→ WHAT IS EXPECTED: Set down every record below exactly as written.

→ DATA EXTRACT:
━━━━━━━━━━━━━━━━━━━━
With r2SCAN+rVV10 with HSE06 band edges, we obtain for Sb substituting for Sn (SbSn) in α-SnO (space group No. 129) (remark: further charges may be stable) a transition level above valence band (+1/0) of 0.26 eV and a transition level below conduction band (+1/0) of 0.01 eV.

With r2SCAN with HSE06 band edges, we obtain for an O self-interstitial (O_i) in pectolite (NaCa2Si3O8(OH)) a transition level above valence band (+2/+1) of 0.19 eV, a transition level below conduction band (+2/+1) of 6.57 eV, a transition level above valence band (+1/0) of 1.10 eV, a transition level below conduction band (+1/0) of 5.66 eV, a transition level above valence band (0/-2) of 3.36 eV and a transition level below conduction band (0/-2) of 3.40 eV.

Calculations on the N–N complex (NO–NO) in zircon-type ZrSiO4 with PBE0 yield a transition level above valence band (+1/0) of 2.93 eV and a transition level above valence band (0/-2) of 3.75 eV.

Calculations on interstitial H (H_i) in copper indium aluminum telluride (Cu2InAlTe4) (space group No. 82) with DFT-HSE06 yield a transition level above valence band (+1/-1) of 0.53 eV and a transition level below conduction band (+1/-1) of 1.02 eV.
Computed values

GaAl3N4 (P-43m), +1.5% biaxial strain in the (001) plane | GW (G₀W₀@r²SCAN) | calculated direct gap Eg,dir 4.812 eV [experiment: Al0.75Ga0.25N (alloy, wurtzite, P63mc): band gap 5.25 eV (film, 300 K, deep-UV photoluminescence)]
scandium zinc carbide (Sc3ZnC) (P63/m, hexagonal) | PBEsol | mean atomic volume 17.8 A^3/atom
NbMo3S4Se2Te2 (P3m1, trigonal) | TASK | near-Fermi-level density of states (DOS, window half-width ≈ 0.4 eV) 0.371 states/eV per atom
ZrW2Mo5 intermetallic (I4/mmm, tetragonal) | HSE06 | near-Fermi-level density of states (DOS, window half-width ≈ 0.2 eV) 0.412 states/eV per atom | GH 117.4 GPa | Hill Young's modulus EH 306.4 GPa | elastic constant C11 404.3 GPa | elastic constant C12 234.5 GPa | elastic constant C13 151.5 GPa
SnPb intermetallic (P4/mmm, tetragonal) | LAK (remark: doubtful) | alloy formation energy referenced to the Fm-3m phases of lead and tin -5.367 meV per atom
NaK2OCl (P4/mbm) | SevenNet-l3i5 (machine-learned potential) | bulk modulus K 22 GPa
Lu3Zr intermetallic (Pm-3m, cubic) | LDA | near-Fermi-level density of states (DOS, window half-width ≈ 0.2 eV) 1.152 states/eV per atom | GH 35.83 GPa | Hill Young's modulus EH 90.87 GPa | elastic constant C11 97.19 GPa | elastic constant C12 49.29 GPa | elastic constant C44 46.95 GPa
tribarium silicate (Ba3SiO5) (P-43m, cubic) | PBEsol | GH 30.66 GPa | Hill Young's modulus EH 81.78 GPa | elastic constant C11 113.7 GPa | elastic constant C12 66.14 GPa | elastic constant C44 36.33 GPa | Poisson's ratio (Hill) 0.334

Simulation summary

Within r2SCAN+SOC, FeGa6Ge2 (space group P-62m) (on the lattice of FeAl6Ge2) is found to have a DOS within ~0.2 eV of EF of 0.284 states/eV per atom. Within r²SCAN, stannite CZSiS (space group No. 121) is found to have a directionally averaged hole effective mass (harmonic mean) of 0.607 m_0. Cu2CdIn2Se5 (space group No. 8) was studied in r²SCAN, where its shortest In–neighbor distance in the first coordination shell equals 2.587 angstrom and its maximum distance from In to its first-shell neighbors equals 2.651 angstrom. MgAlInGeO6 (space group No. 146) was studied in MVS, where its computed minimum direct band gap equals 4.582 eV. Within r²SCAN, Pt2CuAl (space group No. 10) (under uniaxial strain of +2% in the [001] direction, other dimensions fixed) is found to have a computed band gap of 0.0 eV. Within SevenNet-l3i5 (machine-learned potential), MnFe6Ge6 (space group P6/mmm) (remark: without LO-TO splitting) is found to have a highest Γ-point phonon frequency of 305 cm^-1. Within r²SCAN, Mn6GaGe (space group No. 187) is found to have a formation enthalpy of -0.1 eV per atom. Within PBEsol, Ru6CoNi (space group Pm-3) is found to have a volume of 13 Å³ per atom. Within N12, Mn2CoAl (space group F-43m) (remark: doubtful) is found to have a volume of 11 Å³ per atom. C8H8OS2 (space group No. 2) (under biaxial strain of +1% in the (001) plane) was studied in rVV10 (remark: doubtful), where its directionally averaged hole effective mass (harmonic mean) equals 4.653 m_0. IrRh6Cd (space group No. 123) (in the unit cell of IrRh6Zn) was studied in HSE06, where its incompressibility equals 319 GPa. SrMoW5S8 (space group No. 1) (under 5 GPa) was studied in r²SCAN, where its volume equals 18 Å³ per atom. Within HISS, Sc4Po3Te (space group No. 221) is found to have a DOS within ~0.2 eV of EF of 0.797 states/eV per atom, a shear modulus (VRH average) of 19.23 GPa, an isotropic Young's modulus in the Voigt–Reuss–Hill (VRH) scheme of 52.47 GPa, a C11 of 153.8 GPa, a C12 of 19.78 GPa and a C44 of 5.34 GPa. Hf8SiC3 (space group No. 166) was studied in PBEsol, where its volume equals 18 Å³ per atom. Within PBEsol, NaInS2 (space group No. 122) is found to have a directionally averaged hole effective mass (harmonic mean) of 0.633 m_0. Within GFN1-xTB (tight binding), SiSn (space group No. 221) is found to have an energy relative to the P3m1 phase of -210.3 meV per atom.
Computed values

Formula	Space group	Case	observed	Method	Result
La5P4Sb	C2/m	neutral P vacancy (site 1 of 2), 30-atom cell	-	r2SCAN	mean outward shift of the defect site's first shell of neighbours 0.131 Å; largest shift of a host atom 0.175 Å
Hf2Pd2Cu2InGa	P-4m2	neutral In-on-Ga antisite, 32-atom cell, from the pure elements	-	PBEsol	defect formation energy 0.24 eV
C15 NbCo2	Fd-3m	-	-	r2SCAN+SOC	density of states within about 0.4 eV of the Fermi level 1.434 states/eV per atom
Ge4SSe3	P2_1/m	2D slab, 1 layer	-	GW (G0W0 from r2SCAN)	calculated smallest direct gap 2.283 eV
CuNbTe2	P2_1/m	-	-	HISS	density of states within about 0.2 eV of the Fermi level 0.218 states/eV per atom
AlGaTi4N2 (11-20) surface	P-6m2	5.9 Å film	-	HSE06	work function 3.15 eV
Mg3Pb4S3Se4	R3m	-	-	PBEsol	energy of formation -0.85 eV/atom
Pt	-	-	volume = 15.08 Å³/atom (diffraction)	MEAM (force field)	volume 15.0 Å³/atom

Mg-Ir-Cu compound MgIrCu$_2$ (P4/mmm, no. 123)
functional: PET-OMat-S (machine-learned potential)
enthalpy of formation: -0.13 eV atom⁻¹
━━━━━━━━━━━━━━━━━━━━
→ EXPECTED OUTPUT:
With r2SCAN+rVV10 with HSE06 band edges, we obtain for Sb substituting for Sn (SbSn) in α-SnO (space group No. 129) (remark: further charges may be stable) a transition level above valence band (+1/0) of 0.26 eV and a transition level below conduction band (+1/0) of 0.01 eV.

With r2SCAN with HSE06 band edges, we obtain for an O self-interstitial (O_i) in pectolite (NaCa2Si3O8(OH)) a transition level above valence band (+2/+1) of 0.19 eV, a transition level below conduction band (+2/+1) of 6.57 eV, a transition level above valence band (+1/0) of 1.10 eV, a transition level below conduction band (+1/0) of 5.66 eV, a transition level above valence band (0/-2) of 3.36 eV and a transition level below conduction band (0/-2) of 3.40 eV.

Calculations on the N–N complex (NO–NO) in zircon-type ZrSiO4 with PBE0 yield a transition level above valence band (+1/0) of 2.93 eV and a transition level above valence band (0/-2) of 3.75 eV.

Calculations on interstitial H (H_i) in copper indium aluminum telluride (Cu2InAlTe4) (space group No. 82) with DFT-HSE06 yield a transition level above valence band (+1/-1) of 0.53 eV and a transition level below conduction band (+1/-1) of 1.02 eV.
Computed values

GaAl3N4 (P-43m), +1.5% biaxial strain in the (001) plane | GW (G₀W₀@r²SCAN) | calculated direct gap Eg,dir 4.812 eV [experiment: Al0.75Ga0.25N (alloy, wurtzite, P63mc): band gap 5.25 eV (film, 300 K, deep-UV photoluminescence)]
scandium zinc carbide (Sc3ZnC) (P63/m, hexagonal) | PBEsol | mean atomic volume 17.8 A^3/atom
NbMo3S4Se2Te2 (P3m1, trigonal) | TASK | near-Fermi-level density of states (DOS, window half-width ≈ 0.4 eV) 0.371 states/eV per atom
ZrW2Mo5 intermetallic (I4/mmm, tetragonal) | HSE06 | near-Fermi-level density of states (DOS, window half-width ≈ 0.2 eV) 0.412 states/eV per atom | GH 117.4 GPa | Hill Young's modulus EH 306.4 GPa | elastic constant C11 404.3 GPa | elastic constant C12 234.5 GPa | elastic constant C13 151.5 GPa
SnPb intermetallic (P4/mmm, tetragonal) | LAK (remark: doubtful) | alloy formation energy referenced to the Fm-3m phases of lead and tin -5.367 meV per atom
NaK2OCl (P4/mbm) | SevenNet-l3i5 (machine-learned potential) | bulk modulus K 22 GPa
Lu3Zr intermetallic (Pm-3m, cubic) | LDA | near-Fermi-level density of states (DOS, window half-width ≈ 0.2 eV) 1.152 states/eV per atom | GH 35.83 GPa | Hill Young's modulus EH 90.87 GPa | elastic constant C11 97.19 GPa | elastic constant C12 49.29 GPa | elastic constant C44 46.95 GPa
tribarium silicate (Ba3SiO5) (P-43m, cubic) | PBEsol | GH 30.66 GPa | Hill Young's modulus EH 81.78 GPa | elastic constant C11 113.7 GPa | elastic constant C12 66.14 GPa | elastic constant C44 36.33 GPa | Poisson's ratio (Hill) 0.334

Simulation summary

Within r2SCAN+SOC, FeGa6Ge2 (space group P-62m) (on the lattice of FeAl6Ge2) is found to have a DOS within ~0.2 eV of EF of 0.284 states/eV per atom. Within r²SCAN, stannite CZSiS (space group No. 121) is found to have a directionally averaged hole effective mass (harmonic mean) of 0.607 m_0. Cu2CdIn2Se5 (space group No. 8) was studied in r²SCAN, where its shortest In–neighbor distance in the first coordination shell equals 2.587 angstrom and its maximum distance from In to its first-shell neighbors equals 2.651 angstrom. MgAlInGeO6 (space group No. 146) was studied in MVS, where its computed minimum direct band gap equals 4.582 eV. Within r²SCAN, Pt2CuAl (space group No. 10) (under uniaxial strain of +2% in the [001] direction, other dimensions fixed) is found to have a computed band gap of 0.0 eV. Within SevenNet-l3i5 (machine-learned potential), MnFe6Ge6 (space group P6/mmm) (remark: without LO-TO splitting) is found to have a highest Γ-point phonon frequency of 305 cm^-1. Within r²SCAN, Mn6GaGe (space group No. 187) is found to have a formation enthalpy of -0.1 eV per atom. Within PBEsol, Ru6CoNi (space group Pm-3) is found to have a volume of 13 Å³ per atom. Within N12, Mn2CoAl (space group F-43m) (remark: doubtful) is found to have a volume of 11 Å³ per atom. C8H8OS2 (space group No. 2) (under biaxial strain of +1% in the (001) plane) was studied in rVV10 (remark: doubtful), where its directionally averaged hole effective mass (harmonic mean) equals 4.653 m_0. IrRh6Cd (space group No. 123) (in the unit cell of IrRh6Zn) was studied in HSE06, where its incompressibility equals 319 GPa. SrMoW5S8 (space group No. 1) (under 5 GPa) was studied in r²SCAN, where its volume equals 18 Å³ per atom. Within HISS, Sc4Po3Te (space group No. 221) is found to have a DOS within ~0.2 eV of EF of 0.797 states/eV per atom, a shear modulus (VRH average) of 19.23 GPa, an isotropic Young's modulus in the Voigt–Reuss–Hill (VRH) scheme of 52.47 GPa, a C11 of 153.8 GPa, a C12 of 19.78 GPa and a C44 of 5.34 GPa. Hf8SiC3 (space group No. 166) was studied in PBEsol, where its volume equals 18 Å³ per atom. Within PBEsol, NaInS2 (space group No. 122) is found to have a directionally averaged hole effective mass (harmonic mean) of 0.633 m_0. Within GFN1-xTB (tight binding), SiSn (space group No. 221) is found to have an energy relative to the P3m1 phase of -210.3 meV per atom.
Computed values

Formula	Space group	Case	observed	Method	Result
La5P4Sb	C2/m	neutral P vacancy (site 1 of 2), 30-atom cell	-	r2SCAN	mean outward shift of the defect site's first shell of neighbours 0.131 Å; largest shift of a host atom 0.175 Å
Hf2Pd2Cu2InGa	P-4m2	neutral In-on-Ga antisite, 32-atom cell, from the pure elements	-	PBEsol	defect formation energy 0.24 eV
C15 NbCo2	Fd-3m	-	-	r2SCAN+SOC	density of states within about 0.4 eV of the Fermi level 1.434 states/eV per atom
Ge4SSe3	P2_1/m	2D slab, 1 layer	-	GW (G0W0 from r2SCAN)	calculated smallest direct gap 2.283 eV
CuNbTe2	P2_1/m	-	-	HISS	density of states within about 0.2 eV of the Fermi level 0.218 states/eV per atom
AlGaTi4N2 (11-20) surface	P-6m2	5.9 Å film	-	HSE06	work function 3.15 eV
Mg3Pb4S3Se4	R3m	-	-	PBEsol	energy of formation -0.85 eV/atom
Pt	-	-	volume = 15.08 Å³/atom (diffraction)	MEAM (force field)	volume 15.0 Å³/atom

Mg-Ir-Cu compound MgIrCu$_2$ (P4/mmm, no. 123)
functional: PET-OMat-S (machine-learned potential)
enthalpy of formation: -0.13 eV atom⁻¹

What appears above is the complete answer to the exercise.